For the entries below, the expected answer is the line with "r²SCAN+rVV10 gives a cubic NaCl(100)/orthorhombic", the line with "r²SCAN+rVV10 predicts that a cubic C(111)/TiO2(110)", and every line between them, exactly as written, and nothing more.

(Stored entries)
══════════
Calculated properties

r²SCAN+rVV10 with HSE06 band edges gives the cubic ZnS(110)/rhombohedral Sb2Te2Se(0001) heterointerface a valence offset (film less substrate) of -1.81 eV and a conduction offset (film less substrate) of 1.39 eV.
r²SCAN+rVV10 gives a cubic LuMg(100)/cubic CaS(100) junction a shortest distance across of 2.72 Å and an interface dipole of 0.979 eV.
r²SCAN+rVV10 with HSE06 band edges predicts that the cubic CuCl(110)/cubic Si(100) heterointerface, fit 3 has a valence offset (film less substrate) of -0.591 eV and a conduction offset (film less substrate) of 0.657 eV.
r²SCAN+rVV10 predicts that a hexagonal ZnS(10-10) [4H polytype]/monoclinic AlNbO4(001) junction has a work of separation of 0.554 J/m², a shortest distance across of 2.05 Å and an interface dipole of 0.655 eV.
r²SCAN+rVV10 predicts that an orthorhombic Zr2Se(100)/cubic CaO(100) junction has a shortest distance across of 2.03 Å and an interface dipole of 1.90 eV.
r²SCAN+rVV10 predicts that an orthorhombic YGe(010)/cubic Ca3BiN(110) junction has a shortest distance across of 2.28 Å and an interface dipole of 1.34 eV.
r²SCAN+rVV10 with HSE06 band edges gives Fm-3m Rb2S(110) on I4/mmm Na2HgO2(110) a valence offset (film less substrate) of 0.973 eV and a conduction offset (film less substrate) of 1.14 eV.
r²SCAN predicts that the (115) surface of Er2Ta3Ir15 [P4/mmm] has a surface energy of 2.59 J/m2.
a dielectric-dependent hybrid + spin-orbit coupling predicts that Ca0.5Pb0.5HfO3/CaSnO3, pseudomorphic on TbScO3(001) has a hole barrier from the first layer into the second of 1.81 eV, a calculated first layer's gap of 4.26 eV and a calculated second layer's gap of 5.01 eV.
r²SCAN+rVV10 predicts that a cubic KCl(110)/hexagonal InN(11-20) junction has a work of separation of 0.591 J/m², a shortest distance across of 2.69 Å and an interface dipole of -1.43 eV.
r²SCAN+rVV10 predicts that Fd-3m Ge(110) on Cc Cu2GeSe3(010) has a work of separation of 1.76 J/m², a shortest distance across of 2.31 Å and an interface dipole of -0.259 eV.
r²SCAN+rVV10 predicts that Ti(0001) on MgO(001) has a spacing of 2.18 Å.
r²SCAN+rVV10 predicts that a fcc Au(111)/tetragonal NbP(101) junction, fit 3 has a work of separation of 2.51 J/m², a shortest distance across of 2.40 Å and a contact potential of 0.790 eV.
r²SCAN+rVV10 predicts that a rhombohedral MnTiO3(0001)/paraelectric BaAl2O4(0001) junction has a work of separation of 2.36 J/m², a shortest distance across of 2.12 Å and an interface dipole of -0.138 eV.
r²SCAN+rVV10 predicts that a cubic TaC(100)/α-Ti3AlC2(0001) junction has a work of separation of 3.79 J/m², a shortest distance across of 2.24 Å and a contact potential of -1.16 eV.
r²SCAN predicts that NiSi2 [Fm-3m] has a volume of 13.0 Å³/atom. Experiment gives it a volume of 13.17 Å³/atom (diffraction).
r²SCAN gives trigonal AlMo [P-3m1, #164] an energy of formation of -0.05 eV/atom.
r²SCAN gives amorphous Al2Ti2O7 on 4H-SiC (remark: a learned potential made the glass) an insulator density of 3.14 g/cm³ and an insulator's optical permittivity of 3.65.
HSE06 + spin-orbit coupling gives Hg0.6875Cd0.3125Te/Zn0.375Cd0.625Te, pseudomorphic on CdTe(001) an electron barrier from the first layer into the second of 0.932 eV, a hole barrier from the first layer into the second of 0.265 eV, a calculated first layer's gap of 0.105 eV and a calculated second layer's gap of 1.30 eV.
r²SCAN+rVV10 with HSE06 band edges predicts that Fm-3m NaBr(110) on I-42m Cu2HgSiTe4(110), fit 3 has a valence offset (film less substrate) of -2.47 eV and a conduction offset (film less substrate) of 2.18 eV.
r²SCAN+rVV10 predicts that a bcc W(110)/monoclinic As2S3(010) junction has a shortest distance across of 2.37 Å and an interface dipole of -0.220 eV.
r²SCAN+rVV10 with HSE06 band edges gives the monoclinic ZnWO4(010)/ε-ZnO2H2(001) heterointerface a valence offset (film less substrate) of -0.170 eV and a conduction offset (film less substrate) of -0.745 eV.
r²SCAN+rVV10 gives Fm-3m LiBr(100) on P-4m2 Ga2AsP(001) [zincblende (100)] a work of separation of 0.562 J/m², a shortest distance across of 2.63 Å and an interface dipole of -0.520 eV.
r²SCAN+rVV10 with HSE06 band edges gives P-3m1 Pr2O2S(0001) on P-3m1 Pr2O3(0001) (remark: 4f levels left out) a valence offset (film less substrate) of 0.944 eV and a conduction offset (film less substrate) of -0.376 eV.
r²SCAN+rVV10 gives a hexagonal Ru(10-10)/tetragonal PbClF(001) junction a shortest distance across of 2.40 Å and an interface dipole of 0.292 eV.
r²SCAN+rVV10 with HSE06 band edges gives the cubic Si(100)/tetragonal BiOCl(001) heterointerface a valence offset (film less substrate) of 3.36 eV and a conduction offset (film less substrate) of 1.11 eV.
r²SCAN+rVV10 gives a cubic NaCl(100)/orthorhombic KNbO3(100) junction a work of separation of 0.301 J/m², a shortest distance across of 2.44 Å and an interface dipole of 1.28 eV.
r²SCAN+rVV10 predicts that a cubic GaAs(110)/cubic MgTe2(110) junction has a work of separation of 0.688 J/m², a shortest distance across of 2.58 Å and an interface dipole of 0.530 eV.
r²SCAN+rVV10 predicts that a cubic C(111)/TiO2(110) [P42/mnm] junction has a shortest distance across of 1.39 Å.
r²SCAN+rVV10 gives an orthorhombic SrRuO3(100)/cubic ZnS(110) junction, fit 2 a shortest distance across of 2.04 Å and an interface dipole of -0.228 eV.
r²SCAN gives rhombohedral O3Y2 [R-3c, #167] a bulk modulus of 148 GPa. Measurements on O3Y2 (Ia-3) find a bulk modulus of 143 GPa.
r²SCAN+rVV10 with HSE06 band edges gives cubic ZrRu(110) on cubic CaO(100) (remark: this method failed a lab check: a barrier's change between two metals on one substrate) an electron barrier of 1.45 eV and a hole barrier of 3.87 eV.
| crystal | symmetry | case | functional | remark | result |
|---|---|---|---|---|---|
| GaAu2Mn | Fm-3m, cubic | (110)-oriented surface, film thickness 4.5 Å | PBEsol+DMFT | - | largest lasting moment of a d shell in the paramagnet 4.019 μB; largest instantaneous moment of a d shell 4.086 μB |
══════════
#### Exercise response:
r²SCAN+rVV10 gives a cubic NaCl(100)/orthorhombic KNbO3(100) junction a work of separation of 0.301 J/m², a shortest distance across of 2.44 Å and an interface dipole of 1.28 eV.
r²SCAN+rVV10 predicts that a cubic GaAs(110)/cubic MgTe2(110) junction has a work of separation of 0.688 J/m², a shortest distance across of 2.58 Å and an interface dipole of 0.530 eV.
r²SCAN+rVV10 predicts that a cubic C(111)/TiO2(110) [P42/mnm] junction has a shortest distance across of 1.39 Å.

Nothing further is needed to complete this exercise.